Walking around the streets of Vrindivan after noon every day was like trying to assess the damage on a battlefield. Nothing was left unscathed. Buildings and roads were littered every color, men covered completely head to toe in fuchsia or blue would be riding by on motorbikes, stray cows and dogs would be splattered in a multitude of colors, and we would be picking up the pieces of our cameras equipment and phones and head back to our hotel to scrub ourselves down and take a nap. Rinse and repeat.
So why go to Holi?
It's not for everyone. If you don't like being dirty, wet, out of control, braving intense crowds, or having everything you are wearing be destroyed, then maybe Holi isn't for you...but then again, maybe it is. The real reason I was drawn to flying all the way to India to photograph this festival other than having a week of colorgasms, was that the real reason behind this festival is to celebrate life.
Sometimes, the only way to do this is to get out of your comfort zone and just experience something crazy and unimaginable. Throw yourself into an event where you don't have any control and anything goes and you can play like a kid again and destroy public property and throw color and water on strangers, dye your hair, and laugh and wish each other well.

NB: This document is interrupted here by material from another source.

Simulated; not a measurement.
{"film": "amorphous In–Ga–Zn oxide (In:Ga:Zn = 2:3:1)", "defect": "an oxygen vacancy", "method": "Plane-wave PAW DFT in VASP 6.6.1, with the potentials In_d, Ga_d_GW, Zn, O and H, at 450 eV, in a periodic amorphous cell of about 72 metal atoms, made self-consistent at the one k-point (¼, ¼, ¼). Each run begins with a rough one in PBEsol, which in a charged cell gives a BRMIX warning, as it starts from neutral atoms. Every run is a single point at a structure that r²SCAN relaxed in our DFT code, in a cell that a learned potential had quenched. A defect's structure is a minimum from a search about one site. It needn't be the lowest there, nor its charge the stable one. The cell has one defect for about 100 O, and a uniform background cancels any charge. Its O are matched to the perfect film's by the least movement, which also names any vacant site, and a distance from the defect is from the nearest of that site and its H. r²SCAN and LAK are meta-GGAs, and HSE06 is a screened hybrid. A shift is a core electron's binding energy, as XPS sees it, less its element's mean in the perfect cell. An initial-state shift has no hole, and is that of the depth of r²SCAN's 1s level, for the metals too. A shift with the hole comes from the cost in total energy of taking an electron from one atom's O 1s, In 3d, Ga 2p or Zn 2p shell and out of the cell, while the valence electrons relax, without spin, and the atoms and the other core electrons are held. That cost less the 1s level's depth is set against its mean over eight O, or two atoms of that metal, drawn at random from the perfect cell, and the difference is added to the initial-state shift. A defect's cell is aligned with the perfect one on the levels of the half of the atoms that lie furthest from the defect. The atoms described are any hydroxyl's O, the nearest metal to any H on metal and, where electrons are trapped, the nearby metal or pair of metals whose spheres gain most s electrons in r²SCAN. Beside an H, those must also match the metals that hold the electrons in our DFT code. In a few per cent of traps, the second metal so chosen holds little of them. If that leaves no O or no metal, the most changed one is added, which is that within 4 Å whose 1s level the defect moves most, up or down. In, Ga and Zn count as bonded to O within 2.65, 2.35 and 2.5 Å, and to H within 2.45, 2.2 and 2.25, and H to O within 1.3.", "film's_making": "The film is modelled by 8 cubic, periodic and stoichiometric cells of 174 atoms, with no surface and no hydrogen of their own. A learned potential cooled each from a melt, at 10 K/ps from 1,900 to 700 K, at no pressure. r²SCAN relaxed the cells to zero pressure, though a cube keeps a shear stress of about 1 GPa, and aged them: it put a vacancy (neutral, and +2) or a proton at each O, or a hydride beside each metal atom, relaxed, undid that and relaxed again, and kept any form that was over 0.04 eV lower with no O–O or metal–metal bond. A wider search can still find lower ones. A sputtered or ALD film isn't made so, and its structure may differ.", "known_errors": "An initial-state shift can have the wrong sign beside a defect: in our first 450 or so defects, r²SCAN's hole added 0.4 to 1.0 eV at a hydroxyl, and took 0.3 to 1.0 eV from a metal with trapped electrons, 0.2 ± 0.1 from a hydride's metal and 0.1 ± 0.2 from an O beside a vacancy. Beside a charged defect that was alone, with no free carriers, the shifts would be roughly 0.2 eV higher for each positive charge and lower for each negative one, which can be 100% of them, and that isn't added. The few drawn atoms leave the zero of the shifts with a hole unsure by about 0.04 eV, or 8% of a shift of 0.5 eV. In five defects' cells, a cutoff of 600 eV or four k-points moved r²SCAN's shifts by at most 0.01 eV, or 2% of their mean size. Between gases, such shifts were within about 5% of those of PySCF with all electrons, though each metal had only two or three gases. No larger cell was tried, and no second code has repeated a film.", "lab_check": "Against hydroxyls' measured O 1s shifts in eight crystalline hydroxides and oxyhydroxides, r²SCAN's were 13% (0.15 eV) off on average, mostly too small, which passes our bar of 25%. LAK's were 11% off, and HSE06's 12%. In amorphous InGaZnO₄, ZnGa₂O₄ and ZnAl₂O₄, seven separations of O 1s from a metal's line, less the same in that metal's own oxide, were 78% (0.19 eV) off in r²SCAN, which misses that bar, though the sources themselves scatter by about 0.3 eV. The shifts of metal–metal bonds in GaSe and InSe had the right sign and were 33% too small, but are too few for a test. No shift at a vacancy or a hydride was checked.", "series": "XPS shifts: oxygen vacancies in amorphous In–Ga–Zn oxide (In:Ga:Zn = 2:3:1)", "cell": {"name": "cell 2, site 132", "atoms_with_no_defect": "In24 Ga36 Zn12 O102", "side_Å": 12.98, "film's_density_g/cm³": 5.81}, "charge": "+2", "metals_about_the_vacant_site_in_the_perfect_film": "InGaZn", "atoms_within_4_Å_of_the_defect_or_described_below,_by_their_numbers_in_this_cell,_xyz_in_Å": "the vacant site: 0.00 0.00 0.00; In 16: -1.10 -2.20 -1.41; Zn 64: -1.19 0.15 2.63; O 159: -0.93 2.57 -0.98; O 161: 2.52 -0.55 -1.53; Ga 56: 2.85 0.99 -0.50; O 167: 0.26 1.43 2.72; O 160: -2.54 -2.03 0.01; In 15: -2.36 2.24 0.49; O 129: 0.32 -3.30 -0.11; O 155: -1.28 -1.77 2.62; O 98: 0.61 -2.26 -2.53; Ga 58: 0.76 3.28 -0.79; O 101: 3.00 1.18 1.28; Zn 71: 0.13 -2.95 1.85; O 74: 2.19 2.35 -1.50; O 153: -2.86 0.84 1.99; O 72: -3.45 0.84 -0.74; Ga 59: 1.71 -0.81 -3.29", "about_this_form": ["The film doesn't go back once this defect is undone, so its changes include a lasting rearrangement."], "atoms": [{"line": "O 1s of atom 101", "is": "the most changed O within 4 Å", "neighbours_(and_how_many_O_each_metal_has)": "Ga at 1.79 Å (4 O), In at 2.09 Å (6 O)", "from_the_defect_Å": 3.47, "in_the_perfect_film": "Ga at 1.79 Å (4 O), In at 2.06 Å (6 O)", "moved_from_there_Å": 0.49, "initial-state_shift_in_r²SCAN_eV": -0.42, "of_which_the_change_from_the_perfect_film_eV": 0.68, "shift_with_the_hole_eV": {"r²SCAN": -0.4, "LAK": -0.39, "HSE06": -0.42}}, {"line": "Ga 2p of atom 56", "is": "the most changed metal within 4 Å", "neighbours": "O at 1.79, 1.82, 1.88 and 1.96 Å; nearest metal In at 2.93 Å", "from_the_defect_Å": 3.06, "in_the_perfect_film": "O at 1.79, 1.88, 1.89 and 1.90 Å; nearest metal Ga at 2.97 Å", "moved_from_there_Å": 1.19, "initial-state_shift_in_r²SCAN_eV": 0.42, "of_which_the_change_from_the_perfect_film_eV": 0.55, "shift_with_the_hole_eV": {"r²SCAN": 0.49, "LAK": 0.45, "HSE06": 0.51}}], "other_atoms_within_4_Å": {"columns": "the atom (and its neighbours), its distance from the defect in Å, its initial-state shift in r²SCAN, and the change in that from the perfect film, in eV", "rows": ["In 16 (5 O) 2.84 0.52 0.28", "Zn 64 (4 O) 2.89 0.27 0.43", "O 159 (In2Ga) 2.90 -0.11 0.31", "O 161 (InGa2) 3.00 0.39 0.09", "O 167 (In2GaZn) 3.09 -0.20 -0.44", "O 160 (In2Ga2) 3.25 0.23 0.03", "In 15 (5 O) 3.29 0.26 0.33", "O 129 (In2GaZn) 3.32 0.24 0.10", "O 155 (InGaZn2) 3.41 0.41 0.26", "O 98 (InGa2) 3.45 0.20 0.16", "Ga 58 (4 O) 3.46 -0.40 0.16", "Zn 71 (4 O) 3.48 0.12 -0.01", "O 74 (Ga3) 3.54 0.45 0.49", "O 153 (InGaZn, was In2GaZn) 3.58 -0.05 0.28", "O 72 (In2Ga) 3.62 0.24 0.39", "Ga 59 (5 O) 3.79 0.22 0.05"]}, "initial-state_shifts_in_r²SCAN_of_the_cell's_101_O": {"mean_change_from_the_perfect_film_of_the_11_within_4_Å_eV": 0.21, "greatest_eV": {"here": 1.43, "at_the_same_sites_in_the_perfect_film": 1.0}, "number_over_+0.8_eV": {"here": 3, "at_the_same_sites_in_the_perfect_film": 1}}, "rough_addition_to_the_shifts_beside_the_defect_if_it_were_alone,_with_no_background_or_free_carriers,_as_a_point_charge_in_the_film's_calculated_static_permittivity_eV": 0.4, "mean_seconds_for_one_hole_on_16_vCPUs,_with_the_last_two_starting_from_r²SCAN's_orbitals": {"the start in PBEsol": 286, "r²SCAN": 428, "LAK": 554, "HSE06": 2818}, "run_times": ["r²SCAN ground state, with core levels and field gradients, in VASP, 2 runs (173 to 174 atoms): 697 to 757 s each on 16 vCPUs (AMD EPYC).", "single points with a core hole in r²SCAN, then LAK, then HSE06, in VASP, 2 runs (173 atoms): 3,901 to 4,272 s each on 16 vCPUs (AMD EPYC, Intel Xeon).", "LAK ground state, with core levels and field gradients, in VASP (173 atoms): 1,024 s on 16 vCPUs (AMD EPYC).", "HSE06 ground state, with core levels and field gradients, in VASP (173 atoms): 3,589 s on 16 vCPUs (AMD EPYC)."]}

On our final battle of Holi I made a point of not bringing my camera with me. I just wanted to experience it for myself. It was difficult for me, because everywhere I turned was an amazing photograph I had missed, but sometimes moments need to just be for me. Maybe this is the kind of festival that we all need in our lives to remind ourselves to not take everything so seriously all the time and to just enjoy life and be present.
At first, I was going to write about Holi to give tips to everyone who ever plans to go on how to be prepared for the festival. Bring a shower cap, extra plastic and electrical tape to cover your phones and camera, bring disposable muumuus to wear over your clothing and wear protective glasses. Pay someone to be able to shoot from their rooftop vantage point to avoid the crowds and get started early, but now that I sit here and write this...I want to throw all of that advice out the window.
Just GO. Throw pigment. Throw yourself in the crowds. Don't bring anything you care about losing, be safe, be open, smile (but with your mouth closed...I say this after getting multiple mouthfuls of pigment), but most of all, be happy.
The best lesson I learned from the whole trip was something my guide said to me on one of our last days in India. He said,
Happiness is something you control. It is a state of mind. When you try to change things out of your control and worry is when you become dissatisfied. So just accept things as they happen. If you are not happy then you have not reached the end yet.
I think in a bizarre, chaotic way, experiencing Holi was life's way of teaching me that lesson.